Around noon on a late September day in 1905, Miss Ethyl Rubarts, a resident of the Eunice community, was taken into custody as she departed a train at the 10th Street Station, Louisville, her offense being the heinous crime of wishing to marry the man she loved, Mr. Joe Thomas, a farmer of the Pellyton country.

Mr. Thomas, a lad of about 23 summers, had been paying suit to Miss Rubarts for some two years with no objection from her father, G.W. Rubarts, Jr., until a short time earlier when the young couple broached the subject of marriage. Since she was but 17, parental consent was required. Not only did Mr. Rubarts adamantly refuse to give the consent, he forbade Mr. Thomas from paying call to his only daughter, and thus came about the scheme to elope to Jeffersonville, Indiana.

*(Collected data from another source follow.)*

First-principles data

Crystal; System; Theory; Result
first intermediate in the aqueous cleavage of the Si-N bond of Si(NH2)2-NH in the ring Si(NH2)2NH(SiH2NH)2 (a cluster model of silicon nitride) by HF2⁻; "3 further explicit waters, etchant at 1 mol/L, associative path; at this point: adduct"; ωB97M-V/SMD//B3LYP-D4; "WBI(Si–N_leaving) 0.73; IAO charge on the central Si atom 1.76 e; IAO charge on the leaving N -1.19 e; Si–F Wiberg index for the newly created bond 0.48"
first intermediate in the aqueous cleavage of the Si-N bond of Si(NH2)3-NHSiH3 (a cluster model of silicon nitride) by HF with HCl; "3 further explicit waters, etchant at 1 mol/L, its parts already together, associative path; at this point: adduct"; ωB97M-V/SMD//B3LYP-D4; "WBI(Si–N_leaving) 0.80; IAO charge on the central Si atom 1.79 e; IAO charge on the leaving N -1.18 e; Si–F Wiberg index for the newly created bond 0.49"
intermediate 2 of the aqueous Si(OH)3-NHSi(OH)3 + OH⁻ reaction (silicon nitride cluster model, Si–N cleavage); "3 further explicit waters, etchant at 1 mol/L, associative path; at this point: adduct"; ωB97M-V/SMD//B3LYP-D4; "WBI(Si–N_leaving) 0.37; IAO charge on the central Si atom 1.86 e; IAO charge on the leaving N -0.97 e"
the third transition state in the aqueous cleavage of the Si-N bond of SiF3-N(SiH3)2 (a cluster model of silicon nitride) by acid hydrolysis with H3O⁺; "3 further explicit waters, etchant at 1 mol/L, associative path; at this point: H transfer"; ωB97M-V/SMD//B3LYP-D4; "WBI(Si–N_leaving) 0.61; IAO charge on the central Si atom 1.98 e; IAO charge on the leaving N -1.24 e"
the first intermediate in the aqueous cleavage of the Si-N bond of Si(NHSiH3)2F-NHSiH3 (a cluster model of silicon nitride) by HF with acetic acid; "3 further explicit waters, etchant at 1 mol/L, its parts already together, associative path; at this point: adduct"; ωB97M-V/SMD//B3LYP-D4; "WBI(Si–N_leaving) 0.75; IAO charge on the central Si atom 1.82 e; IAO charge on the leaving N -1.18 e"
fifth intermediate in the aqueous cleavage of the Si-N bond of Si(NH2)2(OH)-N(SiH3)2 (a cluster model of silicon nitride) by HF with H3O⁺; "3 further explicit waters, etchant at 1 mol/L, its parts already together, associative path; at this point: adduct"; ωB97M-V/SMD//B3LYP-D4; "WBI(Si–N_leaving) 0.44; IAO charge on the central Si atom 1.80 e; IAO charge on the leaving N -1.09 e; Si–F Wiberg index for the newly created bond 0.49"
fourth transition state in the aqueous cleavage of the Si-N bond of Si(NH2)3-N(SiH3)2 (a cluster model of silicon nitride) by water (helped by NH4⁺); "3 further explicit waters, etchant at 1 mol/L, associative path; at this point: 2 H transfers"; ωB97M-V/SMD//B3LYP-D4; "WBI(Si–N_leaving) 0.62; IAO charge on the central Si atom 1.70 e; IAO charge on the leaving N -1.32 e"
fifth transition state in the aqueous cleavage of the Si-N bond of Si(NH2)3-NHSiH3 (a cluster model of silicon nitride) by HF with H3PO4; "3 further explicit waters, etchant at 1 mol/L, its parts already together, associative path; at this point: H transfer"; ωB97M-V/SMD//B3LYP-D4; "WBI(Si–N_leaving) 0.57; IAO charge on the central Si atom 1.77 e; IAO charge on the leaving N -1.07 e"
the first transition state in the aqueous cleavage of the Si-N bond of Si(NH2)2F-NHSiH3 (a cluster model of silicon nitride) by water; "3 further explicit waters, in pure water, associative path; at this point: Si-O forms"; ωB97M-V/SMD//B3LYP-D4; "WBI(Si–N_leaving) 0.77; IAO charge on the central Si atom 1.83 e; IAO charge on the leaving N -1.19 e; Si-O WBO (bond being formed) 0.17"
second transition state in the aqueous cleavage of the Si-N bond of Si(OH)-NH at a corner of the cage Si4(NH)6, whose other corners bear H (a cluster model of silicon nitride) by water (helped by H3PO4); "3 further explicit waters, etchant at 1 mol/L, associative path; at this point: H transfer"; ωB97M-V/SMD//B3LYP-D4; "WBI(Si–N_leaving) 0.65; IAO charge on the central Si atom 1.75 e; IAO charge on the leaving N -1.12 e"
the second intermediate in the aqueous cleavage of the Si-N bond of Si(NH2)2F-NHSiH3 (a cluster model of silicon nitride) by HF2⁻; "3 further explicit waters, etchant at 1 mol/L, associative path; at this point: adduct"; ωB97M-V/SMD//B3LYP-D4; "WBI(Si–N_leaving) 0.60; IAO charge on the central Si atom 1.84 e; IAO charge on the leaving N -1.17 e"
fifth transition state in the aqueous cleavage of the Si-N bond of Si(NH2)2-NH in the ring Si(NH2)2NH(SiH2NH)2 (a cluster model of silicon nitride) by water (helped by H3PO4); "3 further explicit waters, etchant at 1 mol/L, associative path; at this point: Si-N breaks"; ωB97M-V/SMD//B3LYP-D4; "WBI(Si–N_leaving) 0.19; IAO charge on the central Si atom 1.78 e; IAO charge on the leaving N -0.98 e"
the second transition state in the aqueous cleavage of the Si-N bond of Si(NH2)3-N(SiH3)2 (a cluster model of silicon nitride) by H3PO4; "3 further explicit waters, etchant at 1 mol/L, associative path; at this point: 2 H transfers"; ωB97M-V/SMD//B3LYP-D4; "WBI(Si–N_leaving) 0.68; IAO charge on the central Si atom 1.72 e; IAO charge on the leaving N -1.33 e"
the second intermediate in the aqueous cleavage of the Si-N bond of Si(NH2)3-N(SiH3)2 (a cluster model of silicon nitride) by HF with H3O⁺; "3 further explicit waters, etchant at 1 mol/L, its parts already together, associative path; at this point: adduct"; ωB97M-V/SMD//B3LYP-D4; "WBI(Si–N_leaving) 0.70; IAO charge on the central Si atom 1.75 e; IAO charge on the leaving N -1.34 e; Si–O Wiberg index for the newly created bond 0.79"
transition state in the aqueous cleavage of the Si-N bond of Si(OH)-NH at a corner of the cage Si4(NH)6, whose other corners bear H (a cluster model of silicon nitride) by HF2⁻; "3 further explicit waters, etchant at 1 mol/L, direct path with no adduct; at this point: Si-F forms and Si-N breaks"; ωB97M-V/SMD//B3LYP-D4; "WBI(Si–N_leaving) 0.53; IAO charge on the central Si atom 1.78 e; IAO charge on the leaving N -0.96 e; Si-F WBO (bond being formed) 0.07"
the first intermediate in the aqueous cleavage of the Si-N bond of Si(NH2)F2-NHSiH3 (a cluster model of silicon nitride) by F⁻; "3 further explicit waters, etchant at 1 mol/L, associative path; at this point: adduct"; ωB97M-V/SMD//B3LYP-D4; "WBI(Si–N_leaving) 0.76; IAO charge on the central Si atom 1.88 e; IAO charge on the leaving N -1.19 e; Si–O Wiberg index for the newly created bond 0.44"
fifth transition state in the aqueous cleavage of the Si-N bond of Si(NH2)3-N(SiH3)2 (a cluster model of silicon nitride) by water (helped by NH4⁺); "3 further explicit waters, etchant at 1 mol/L, associative path; at this point: H transfer"; ωB97M-V/SMD//B3LYP-D4; "WBI(Si–N_leaving) 0.50; IAO charge on the central Si atom 1.72 e; IAO charge on the leaving N -1.15 e"
the second transition state in the aqueous cleavage of the Si-N bond of Si(NH2)F2-NH2 (a cluster model of silicon nitride) by H3PO4; "3 further explicit waters, etchant at 1 mol/L, associative path; at this point: H transfer"; ωB97M-V/SMD//B3LYP-D4; "WBI(Si–N_leaving) 0.90; IAO charge on the central Si atom 1.92 e; IAO charge on the leaving N -1.04 e"
first transition state of Si-N bond breaking in the wet etching of SiCN by aqueous HF2⁻ (cluster model Si(CH3)3-NHSiH3); "3 further explicit waters, etchant at 1 mol/L, associative path; at this point: Si-F forms"; ωB97M-V/SMD//B3LYP-D4; "WBI(Si–N_leaving) 0.54; IAO charge on the central Si atom 1.48 e; IAO charge on the leaving N -0.97 e; Si-F WBO (bond being formed) 0.10"
second intermediate in the aqueous cleavage of the Si-N bond of SiCl(OH)2-NHSiH3 (a cluster model of nitride with leftover Cl) by H3PO4; "3 further explicit waters, etchant at 1 mol/L, associative path; at this point: adduct"; ωB97M-V/SMD//B3LYP-D4; "WBI(Si–N_leaving) 0.43; IAO charge on the central Si atom 1.75 e; IAO charge on the leaving N -0.93 e"
transition state of the second step of aqueous silicon–nitrogen bond cleavage by H2PO4⁻ in the silicon nitride model compound Si(NHSiH3)2(OH)–NHSiH3; "3 further explicit waters, etchant at 1 mol/L, associative path; at this point: Si-N breaks"; ωB97M-V/SMD//B3LYP-D4; "WBI(Si–N_leaving) 0.14; IAO charge on the central Si atom 1.79 e; IAO charge on the leaving N -0.98 e"
the second intermediate in the aqueous cleavage of the Si-N bond of SiF3-NHSiH3 (a cluster model of silicon nitride) by F⁻; "1 further explicit water, etchant at 1 mol/L, associative path; at this point: adduct"; ωB97M-V/SMD//B3LYP-D4; "WBI(Si–N_leaving) 0.38; IAO charge on the central Si atom 1.96 e; IAO charge on the leaving N -0.94 e; Si–O Wiberg index for the newly created bond 0.60"
second transition state in the aqueous cleavage of the Si-N bond of Si(OPO(OH)2)(OH)2-NHSiH3 (a cluster model of nitride in phosphoric acid) by HF2⁻; "3 further explicit waters, etchant at 1 mol/L, associative path; at this point: 3 H transfers"; ωB97M-V/SMD//B3LYP-D4; "WBI(Si–N_leaving) 0.62; IAO charge on the central Si atom 1.87 e; IAO charge on the leaving N -1.11 e"
first transition state in the aqueous cleavage of the Si-N bond of Si(NH2)2-NH in the ring Si(NH2)2NH(SiH2NH) (a cluster model of silicon nitride) by water; "3 further explicit waters, in pure water, associative path; at this point: Si-O forms and H transfer"; ωB97M-V/SMD//B3LYP-D4; "WBI(Si–N_leaving) 0.78; IAO charge on the central Si atom 1.74 e; IAO charge on the leaving N -1.20 e; Si-O WBO (bond being formed) 0.08"
second intermediate in the aqueous cleavage of the Si-N bond of Si(NHSiH3)(NH2)2-NH2 (a cluster model of silicon nitride) by water; "3 further explicit waters, in pure water, associative path; at this point: adduct"; ωB97M-V/SMD//B3LYP-D4; "WBI(Si–N_leaving) 0.41; IAO charge on the central Si atom 1.74 e; IAO charge on the leaving N -0.76 e; Si–O Wiberg index for the newly created bond 0.76"
third intermediate in the aqueous cleavage of the Si-N bond of Si(NH2)2F-NHSiH3 (a cluster model of silicon nitride) by water (helped by F⁻); "3 further explicit waters, etchant at 1 mol/L, associative path; at this point: adduct"; ωB97M-V/SMD//B3LYP-D4; "WBI(Si–N_leaving) 0.37; IAO charge on the central Si atom 1.80 e; IAO charge on the leaving N -0.93 e; Si–O Wiberg index for the newly created bond 0.94"
fifth transition state in the aqueous cleavage of the Si-N bond of Si(NH2)2(OH)-NHSiH3 (a cluster model of silicon nitride) by water (helped by H3PO4); "3 further explicit waters, etchant at 1 mol/L, associative path; at this point: Si-O breaks"; ωB97M-V/SMD//B3LYP-D4; "WBI(Si–N_leaving) 0.74; IAO charge on the central Si atom 1.79 e; IAO charge on the leaving N -1.20 e"
first transition state of Si-N bond breaking in the wet etching of SiCN by aqueous HF2⁻ (cluster model Si(CH3)(NH2)2-NHSiH3); "3 further explicit waters, etchant at 1 mol/L, associative path; at this point: Si-F forms"; ωB97M-V/SMD//B3LYP-D4; "WBI(Si–N_leaving) 0.82; IAO charge on the central Si atom 1.68 e; IAO charge on the leaving N -1.17 e; Si-F WBO (bond being formed) 0.15"
TS1 of aqueous Si-N scission by HF2⁻ (silicon nitride modeled as the cluster SiF3-N(SiH3)2); "3 further explicit waters, etchant at 1 mol/L, associative path; at this point: Si-F forms and H transfer"; ωB97M-V/SMD//B3LYP-D4; "WBI(Si–N_leaving) 0.81; IAO charge on the central Si atom 2.03 e; IAO charge on the leaving N -1.35 e; Si-F WBO (bond being formed) 0.14"
first transition state in the aqueous cleavage of the Si-N bond of Si(NH2)3-N(SiH3)2 (a cluster model of silicon nitride) by NH2OH (by its O); "3 further explicit waters, etchant at 1 mol/L, associative path; at this point: Si-O forms"; ωB97M-V/SMD//B3LYP-D4; "WBI(Si–N_leaving) 0.73; IAO charge on the central Si atom 1.73 e; IAO charge on the leaving N -1.32 e; Si-O WBO (bond being formed) 0.11"
second transition state in the aqueous cleavage of the Si-N bond of Si(OSiH3)2(OH)-NHSiH3 (a cluster model of silicon oxynitride) by HF2⁻; "3 further explicit waters, etchant at 1 mol/L, associative path; at this point: Si-N breaks"; ωB97M-V/SMD//B3LYP-D4; "WBI(Si–N_leaving) 0.17; IAO charge on the central Si atom 1.94 e; IAO charge on the leaving N -0.98 e"
second transition state (TS2) in the mechanism by which HF cleaves the Si–N bond of Si(NH2)3-NHCH3 (a cluster representing SiCN) in water; "3 further explicit waters, etchant at 1 mol/L, associative path; at this point: Si-N breaks"; ωB97M-V/SMD//B3LYP-D4; "WBI(Si–N_leaving) 0.09; IAO charge on the central Si atom 1.83 e; IAO charge on the leaving N -0.68 e"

After Ethyl and Joe left Adair County, however, her father caught wind of the scheme and telegraphed ahead to Louisville. Not only did he request of Acting Chief Ridge of the Louisville Police that his daughter be detained, Mr. Rubarts promised "a substantial reward if the young lady was apprehended before the ceremony was performed." When Miss Rubarts was arrested, she was "Dressed in cream colored silk and carrying a bouquet of bride's roses and incidentally a Fall jacket and fascinator."

Joe, given his freedom while the police held Ethyl pending the arrival of her father, showed his true colors -- and true devotion -- by declaring he would stay "until his sweetheart left, follow her home, and try again."

The above saga first appeared in the Louisville Times, an evening publication, on Friday, September 29th, 1905, the day these events unfolded. A week later, a piece in the Duluth (Minn.) Evening Herald added this detail:

"Young Thomas was dressed in the regulation black suit, white tie and patent leather shoes of the bridegroom. The young woman is facing the situation courageously, and on the way from the station to the central police station she declared to her lover: 'I will marry you or die.'"

The Louisville Times article subsequently was reprinted in the Wednesday, October 4th edition of the Adair County News. Two weeks later, the front page of the News announced, perhaps with a hint of glee, that on Monday morning, October 16th, "the young couple again succeeded in escaping the vigilance of the young lady's parents and up to the time of going to press [early Tuesday afternoon] their whereabouts cannot be ascertained, but it is supposed that Tennessee was their destination."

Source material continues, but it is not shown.